Excerpted passage —
══════
11 — Disaster Recovery

Task 9: design disaster recovery. DR for BitVault is unusually tractable because of the platform design: clusters are cattle (rebuild from IaC + Git), so the only irreplaceable things are data (metadata DB + object bytes) and keys (KMS). Decision in ADR-0033.

1. The DR thesis

Re-creating a cluster is declarative: tofu apply rebuilds the substrate, ArgoCD re-syncs everything in-cluster from Git, and data is restored from backups. DR is a procedure, not heroics — and it is testable on demand. The whole GitOps + IaC investment pays off here.

What is irreplaceable (and thus the focus of DR):

Metadata DB (Postgres) — the source of truth; without it the bytes are unreadable noise (storage/08).
Object-storage bytes — the files; durable + replicated (ADR-0020).
KMS keys — lose them and encrypted data is gone (ADR-0014).

Everything else (clusters, app config, derived indexes) is rebuildable.

2. RTO / RPO targets

Component	RPO (data loss)	RTO (downtime)	Mechanism
Metadata DB (Postgres)	seconds–minutes	< 1 h	continuous WAL archiving → PITR; cross-region replica (12)
══════
What is being asked —
Using the disaster recovery text above, decide whether each of the following statements agrees with it, and give yes or no for each along with the deciding words quoted exactly from the text.
1. Derived indexes are among the things that cannot be rebuilt.
2. Everything in the cluster is synced again from Git by ArgoCD.
3. The RTO target for the Metadata DB (Postgres) is under one hour.
══════
# Phonons of RbAuBr4 in DFT: RbMgAuBr4

Calculated with VASP (r²SCAN+rVV10) and phonopy.

## The displacements

| Run | Atom | Displacement (Å) | Energy above the undisplaced cell (meV) | Restoring force over displacement (eV/Å²) | Electronic steps |
| --- | --- | --- | --- | --- | --- |
| 1 | Br 1 | 0.0000 0.0200 0.0000 | 0.33 | 2.386 | 12 |
| 2 | Br 1 | 0.0146 0.0000 0.0137 | 1.95 | 9.650 | 18 |
| 3 | Br 1 | 0.0167 0.0000 −0.0110 | 0.91 | 4.526 | 12 |
| 4 | Br 25 | 0.0000 0.0200 0.0000 | 1.28 | 6.393 | 21 |
| 5 | Br 25 | 0.0146 0.0000 0.0137 | 0.46 | 2.753 | 12 |
| 6 | Br 25 | 0.0167 0.0000 −0.0110 | 0.72 | 4.179 | 12 |
| 7 | Rb 49 | 0.0000 0.0200 0.0000 | 0.33 | 1.663 | 12 |
| 8 | Rb 49 | 0.0146 0.0000 0.0137 | 0.21 | 1.058 | 11 |
| 9 | Rb 49 | 0.0167 0.0000 −0.0110 | 0.28 | 1.377 | 12 |
| 10 | Au 61 | 0.0000 0.0200 0.0000 | 2.56 | 12.759 | 16 |
| 11 | Au 61 | 0.0146 0.0000 0.0137 | 4.20 | 20.987 | 14 |
| 12 | Au 61 | 0.0167 0.0000 −0.0110 | 2.72 | 13.605 | 14 |
| 13 | Br 1 | 0.0000 −0.0200 0.0000 | 0.61 | 2.331 | 12 |
| 14 | Br 1 | −0.0146 0.0000 −0.0137 | 2.08 | 10.537 | 12 |
| 15 | Br 1 | −0.0167 0.0000 0.0110 | 0.92 | 4.584 | 13 |
| 16 | Br 25 | 0.0000 −0.0200 0.0000 | 1.21 | 6.022 | 11 |
| 17 | Br 25 | −0.0146 0.0000 −0.0137 | 0.64 | 2.738 | 11 |
| 18 | Br 25 | −0.0167 0.0000 0.0110 | 0.91 | 4.109 | 11 |
| 19 | Rb 49 | 0.0000 −0.0200 0.0000 | 0.33 | 1.674 | 11 |
| 20 | Rb 49 | −0.0146 0.0000 −0.0137 | 0.21 | 1.061 | 14 |
| 21 | Rb 49 | −0.0167 0.0000 0.0110 | 0.28 | 1.417 | 12 |
| 22 | Au 61 | 0.0000 −0.0200 0.0000 | 2.55 | 12.766 | 12 |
══════
Task output —
1. No: "Everything else (clusters, app config, derived indexes) is rebuildable."
2. Yes: "ArgoCD re-syncs everything in-cluster from Git"
3. Yes: "< 1 h"